Congress should not stipulate any ownership threshold for a shareholder or group of shareholders to nominate directors through the corporate proxy process, according to a letter from Kurt N. Schacht, managing director of the CFA Institute’s division of standards and financial market integrity.
In a letter Thursday to congressional leaders, Mr. Schacht said institute members are concerned that congressional conferees considering amendments to financial reform legislation might agree to permit proxy access only to investors that have at least 5% of the shares outstanding.
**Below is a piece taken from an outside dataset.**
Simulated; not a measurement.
{"formula": "YbSe", "space_group": "Fm-3m", "property": "relaxed structure and ground state", "method": {"name": "revPBE+D3", "program": "dft", "in_general": "The crystal is relaxed with density functional theory in a plane-wave PAW code, using revPBE+D3, with spin. That is revPBE, a GGA functional, with the D3(BJ) correction for dispersion forces. DFT starts from a learned potential's guess (PET-MAD or PET-OMat) where that lies near the starting structure, and from the starting structure too where the guess goes far. A few collinear magnetic orders are tried wherever a moment survives, and the relaxation keeps the starting symmetry unless such an order lowers it. All this is at 0 K, for perfectly ordered crystals, without zero-point energy, spin–orbit coupling or a Hubbard U."}, "notes": ["Yb's 4f electrons are in the valence. Functionals often place such levels poorly, and we haven't tested revPBE+D3 on them."], "structure": {"cell": {"a": 5.73}, "sites": [["Yb", "4a", 0, 0, 0], ["Se", "4b", 0.5, 0.5, 0.5]], "relaxed_in": "revPBE+D3", "starting_structure": "a measured one from the Crystallography Open Database", "before_relaxation": {"space_group": "Fm-3m", "cell": {"a": 5.867}, "sites": [["Yb", "4a", 0, 0, 0], ["Se", "4b", 0.5, 0.5, 0.5]]}}, "values": {"volume_Å3_per_atom": 23.52, "density_g_per_cm3": 8.9, "formation_energy_eV_per_atom": -2.037, "band_gap_eV": 0.0, "magnetic_order": "none"}, "measured": ["Measured at an unlisted temperature: a = 5.867 Å (Wyckoff, Crystal Structures, volume 1, 1963; COD 9008774). The relaxed volume is 6.8% smaller."], "notes_on_the_results": {"notes": ["Relaxed YbSe: space group Fm-3m, 2 atoms in the primitive cell, 23.52 Å³ per atom, 8.90 g/cm³", "Neighbours: Yb has 6 Se at 2.87 Å [YbSe₆ octahedron]. Se has 6 Yb at 2.87 Å.", "Formation energy: −2.037 eV per atom, from fcc Yb (space group Fm-3m) and trigonal Se (space group P3_121).", "Magnetism: no moments. No lower state came from starting with parallel spins.", "Band gap (revPBE+D3): none, so it is a metal. The density of states at the Fermi level, averaged over about 0.1 eV, is 0.49 per eV per atom."]}, "run_times": {"this_calculation": ["revPBE+D3 single point, 4 runs (2 atoms): from 1 s (11×11×11 k-mesh, light settings) to 3 s (11×11×11 k-mesh, spin-polarised, light settings) on 4 vCPUs (AMD EPYC), summing to 8 s.", "revPBE+D3 relaxation, 2 runs (2 atoms): 9 s (16×16×16 k-mesh, 4 steps) and 10 s (12×12×12 k-mesh, 5 steps) on 4 vCPUs (AMD EPYC).", "revPBE+D3 single point with band energies (2 atoms, 1,024 k-points, bands at 145 k-points): 2 s on 4 vCPUs (AMD EPYC).", "s-dftd3, D3 dispersion energies at several volumes (2 atoms): 1 s on 4 vCPUs (Intel Xeon).", "Together these used 2.0 vCPU-minutes."]}}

“Such a provision would render this important shareowner right useless,” Mr. Schacht wrote in the letter.
He said the SEC, not Congress, “is in a better position to determine what ownership threshold is appropriate. Moreover, it is easier for the SEC to change its threshold if it finds that the percentage is too high or too low than it is to change a law stipulating such a threshold.”
Mr. Schacht sent the letter to Christopher J. Dodd, D-Conn., chairman of the Senate Banking, Housing, and Urban Affairs Committee; Richard Shelby, R-Ala., ranking Senate Banking committee member; Barney Frank, D-Mass, chairman of the House Financial Services Committee, and Spencer Bachus, R-Ala., ranking member of the House Financial Services Committee.
Both bills reaffirm the SEC authority to issue a proxy access rule. The SEC on June 11, 2009, proposed a proxy access rule but hasn’t voted on it.
Congressional conferees are trying to reconcile the Restoring American Financial Stability Act of 2010, which passed the Senate on May 20, and the Wall Street Reform and Consumer Protection Act, which passed the House last December.